According to its financial statements for the six months to June 30, 2025, United Bank for Africa (UBA) reported that a 10 percent depreciation of the naira would deliver a net consolidated gain of ₦364 billion ($243 million). By contrast, the Nigerian parent entity – still the group’s principal base – would post a loss of approximately ₦33 billion. The difference highlights how subsidiaries in the CFA franc zone have become the group’s primary stabilizing force against currency shocks.
Since mid-2023, the naira has lost more than 70 percent of its value, tumbling from around ₦460 to the dollar to nearly ₦1,600 by late September 2025. For a lender whose Nigerian operations still account for roughly 70 per cent of total assets, such volatility represents a fundamental vulnerability. The CFA zone now provides the counterweight.
UBA has long disclosed sensitivity analyses showing that naira weakness can generate group-level accounting gains, which have historically been driven by foreign currency positions denominated in US dollars. However, in the first half of 2025, the CFA zone has clearly assumed this role, becoming the stabilizing pillar of the balance sheet.
Subsidiaries in Côte d’Ivoire, Cameroon, and other CFA markets now carry increasing weight in the consolidated accounts. Their assets, denominated in CFA francs, are translated into naira at the end of the period.

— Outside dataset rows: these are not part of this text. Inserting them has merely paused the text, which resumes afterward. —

Rough figures, taken from calculations and perturbed at random

formula	symmetry	case	functional	remark	result
α-Al2O3	R-3c	C on O's site next to Ge on Al's site	approximate DFT-HSE06	C_O–Ge_Al(-3) has rearranged away from the named sites	transition level above valence band (-1/-3) 6.77 eV
orthorhombic HfO2	Pca21	Sc-Si pair (ScHf–SiHf)	approximate DFT-HSE06	-	transition level above valence band (0/-1) 1.38 eV
cubic AsGa	-	As-O pair (AsGa–OAs)	approximate DFT-HSE06	-	transition level above valence band (+1/-1) 1.53 eV
h-BN	-	B-vacancy pair (BN–VN)	approximate DFT-HSE06	B_N–v_N(-2) has rearranged away from the named sites; B_N–v_N(-3) has rearranged away from the named sites; B_N–v_N(-3) may not be converged; at or just beyond a band edge in HSE06	transition level above valence band (-2/-3) 5.98 eV
ZB InP	-	P-on-In antisite defect (PIn)	approximate DFT-HSE06	-	transition level above valence band (+2/+1) 1.09 eV
monoclinic GaInO4Zn	P2/m	Zn-vacancy pair (ZnGa–VGa), an ordered alloy	approximate DFT-HSE06	Zn_Ga–v_Ga(-4) may not be converged	transition level above valence band (-3/-4) 2.59 eV
hexagonal GaN	-	In-Ga pair (In_Ga–Ga_i)	approximate DFT-HSE06	-	transition level above valence band (+3/+1) 1.9 eV
baddeleyite (O2Zr)	-	Ga-N pair (GaZr–NO)	approximate DFT-HSE06	Ga_Zr–N_O(+6) may not be converged	transition level above valence band (+6/+4) 0.7 eV
diamond cubic Si	Fd-3m	Ge on Si's site next to S on Si's site	approximate DFT-HSE06	-	transition level above valence band (+1/0) 0.68 eV
HfZrO4	Pc	C on O's site next to Sr on Hf's site, an ordered alloy	approximate DFT-HSE06	-	transition level above valence band (-1/-2) 3.63 eV
cubic C	Fd-3m	Ge-C pair (Ge_C–C_i)	approximate DFT-HSE06	-	transition level above valence band (+1/0) 0.96 eV
2H-Se2W	P63/mmc	N-Nb pair (NSe–NbW)	approximate DFT-HSE06	-	transition level above valence band (0/-1) -0.09 eV
cubic SZn	-	Ag-Na pair (AgZn–NaZn)	approximate DFT-HSE06	-	transition level above valence band (-1/-2) 1.46 eV
4H-CSi	-	Be-Be pair (BeSi–BeSi)	approximate DFT-HSE06	Be_Si–Be_Si can rearrange into a lower defect	transition level above valence band (-1/-2) 0.64 eV
tetragonal SrTiO3	I4/mcm	Al on Ti's site next to Sc on Ti's site	approximate DFT-HSE06	sensitive to the host's soft mode; the perfect host can distort, which the reference lacks; the host may rearrange around Al_Ti–Sc_Ti(0)	transition level above valence band (0/-2) 0.46 eV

Each decline in the naira, therefore, inflates the naira value of these holdings. Because the CFA is pegged to the euro, this anchor offers a consistency absent in Ghana, where the cedi has endured hyperinflation, or in Kenya, where the shilling remains volatile.
The change has also enabled a strategic shift in Nigeria. The parent bank now holds a short foreign-currency position, something that might once have appeared risky. Today, it is buffered by the reliable contribution of CFA subsidiaries, reducing the need for costly hedging instruments. Other subsidiaries like Ghana, are also contributors, but the Cedi is still too fragile to be a sustainable support
The trajectory has been sharp. In 2022, a 10 per cent depreciation of the naira translated into gains of only a few tens of billions of naira. By 2024, the figure rose to ₦84 billion. In 2025, it reached ₦364bn, over four times higher, reflecting both the naira’s collapse and the consolidation of CFA-zone assets.

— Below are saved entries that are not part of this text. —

Calculated results with some random noise added

α-Al2O3 [R-3c], C on Al's site next to Ge on Al's site by approximate HSE06 => complex binding energy ((C_Al-Ge_Al)⁰ formed from C_Al¹⁻ + Ge_Al¹⁺, isolated defects minus complex) 1.42 eV
wurtzite AlN [P63mc], Sc_Al–Li_Al by approximate HSE06 => complex binding energy ((Li_Al-Sc_Al)²⁻ formed from Li_Al²⁻ + Sc_Al⁰, isolated defects minus complex) 0 eV
hafnon (HfSiO4), P_Si–F_O by approximate HSE06 => complex binding energy ((F_O-P_Si)²⁺ formed from F_O¹⁺ + P_Si¹⁺, isolated defects minus complex) -1.23 eV
β-Ga2O3, Zr_Ga–In_Ga by approximate HSE06 => complex binding energy (neutral pair from neutral constituents, isolated defects minus complex) 0.5 eV
monoclinic ZrO2 [P21/c], N_O–F_O by approximate HSE06 => complex binding energy (EF at midgap, isolated defects minus complex) 0.21 eV
zinc-blende GaAs, Te_As–Mg_Ga by approximate HSE06 => complex binding energy (neutral pair from neutral constituents, isolated defects minus complex) 1.46 eV
cubic In2O3, Hf_In–Al_In by approximate HSE06 => complex binding energy (Fermi level at the host's own trapped hole's level, isolated defects minus complex) -0.54 eV
zinc-blende AlAs [F-43m], O on As's site next to a vacancy of As by approximate HSE06 (remark: the host may rearrange around O_As–v_As(-1); O_As–v_As can rearrange into a lower defect) => complex binding energy ((O_As-Vac_As)¹⁻ formed from O_As⁰ + Vac_As¹⁻, isolated defects minus complex) 1.28 eV
zinc-blende InP, S_P–Be_In by approximate HSE06 => complex binding energy ((Be_In-S_P)⁰ formed from Be_In¹⁻ + S_P¹⁺, isolated defects minus complex) 0.39 eV
monoclinic HfO2 [P21/c], H_i–Nb_Hf by approximate HSE06 => complex binding energy ((Nb_Hf-H_i)²⁺ formed from Nb_Hf¹⁺ + H_i¹⁺, isolated defects minus complex) -0.22 eV
HfZrO4 [Pc], N on O's site next to N on O's site, an ordered alloy by approximate HSE06 => complex binding energy (neutral pair from neutral constituents, isolated defects minus complex) 1.38 eV
rutile (TiO2), Nb_Ti–Al_Ti by approximate HSE06 (remark: sensitive to the host's soft mode) => complex binding energy ((Al_Ti-Nb_Ti)¹⁻ formed from Al_Ti¹⁻ + Nb_Ti⁰, isolated defects minus complex) -0.1 eV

As a result, the CFA zone no longer merely diversifies UBA’s footprint; it also enhances its presence. It now acts as the silent guardian of the group’s financial equilibrium, cushioning Nigeria’s volatility and lending the bank a rare resilience among pan-African peers. These figures provide an additional perspective on why Nigerian banks, such as Access Bank or Zenith Bank, are keen to expand into CEMAC or WAEMU, already tight markets.